In the following example, I define a constructor within structure B and it works fine to initialize it's const fields.
But when I try to use the same technique to initialize const fields of structure C within class A it doesn't work. Can someone please help me and rewrite my class A in a way, that it starts working?
#include <iostream>
class A
{
public:
struct C
{
C (const int _x) : x (_x) {}
const int x;
};
C c (3);
};
int main (int argc, char *argv[])
{
struct B
{
B (const int _x) : x (_x) {}
const int x;
};
B b (2);
std::cout << b.x << std::endl;
A a;
std::cout << a.c.x << std::endl;
return 0;
}
P.S.
I did some search and I think, I understand, that unless I have C++11 support or want to use boost library, I have to define a helper function to initialize a const struct within initialization list (C++ Constant structure member initialization) but it seems to be crazy that I have to define alike struct, but with non const fields to initialize a struct with const fields, doesn't it?
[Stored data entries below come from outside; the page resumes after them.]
Approximate values: calculated results with some random noise added.

Q: What is the approximate PBE0 E(-5/-6) - E_VBM for Y at the Hf position neighboring Ta at the Hf position (Y(Hf)–Ta(Hf)) in hafnia (Pca21) (remark: some electrons of Ta_Hf–Y_Hf(-5) may be the host's own; Ta_Hf–Y_Hf(-5) may not be converged; some electrons of Ta_Hf–Y_Hf(-6) may be the host's own; Ta_Hf–Y_Hf(-6) may not be converged)? A: about 6.08 eV.
The approximate HSE06 functional places the E(0/-1) - E_VBM for an interstitial F atom neighboring N at the O position (F(i)–N(O)) in c-indium(III) oxide (remark: N_O–F_i(0) can rearrange into a lower defect; the host may rearrange around N_O–F_i(0); N_O–F_i can rearrange into a lower defect) at about 2.7 eV.
Result for Sc at the Si position neighboring Al at the Si position (Sc(Si)–Al(Si)) in 4H-silicon carbide (P63mc), approximate HSE06 level, E(-1/-2) - E_VBM: 1.2 eV.
The E(+1/0) - E_VBM that approximate r2SCAN assigns to a N vacancy neighboring Al at the Ga position (V(N)–Al(Ga)) in gallium nitride is 2.49 eV.
The entry for As on Ge's site next to As on Ge's site in rutile GeO2 (P42/mnm) (remark: at or just beyond a band edge in HSE06) records the approximate r2SCAN E(0/-2) - E_VBM as about 3.3 eV.
We consider Zn at the Ga position neighboring Mn at the Ga position (Zn(Ga)–Mn(Ga)) in gallium nitride, for which the approximate HSE06 E(+1/0) - E_VBM is 1.48 eV.

Machine-learning estimates, not calculations

## monoclinic ZrO2, S on O's site next to interstitial Mn
estimated HSE06 results
binding energy for S_O(+4) + Mn_i(+3) → S_O–Mn_i(+7): -1.59 eV

## monoclinic Ga2O3, nearest-neighbour configuration of As at a site normally held by O and La substituting for Ga
ML-predicted HSE06 results
remark: shallow levels aren't counted
+1/0 level relative to the VBM: 2.57 eV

Another thing that I found tells that I should initialize const members in a constructor of the class A, rather than in a constructor of the struct C (C++ compile time error: expected identifier before numeric constant) but it also seems crazy to me, because why should I rewrite a class constructor every time I want to add a new struct, isn't it more convenient to have a separate constructor for each struct C within the class A?
I would be grateful to any comments that could possibly clarify my confusion.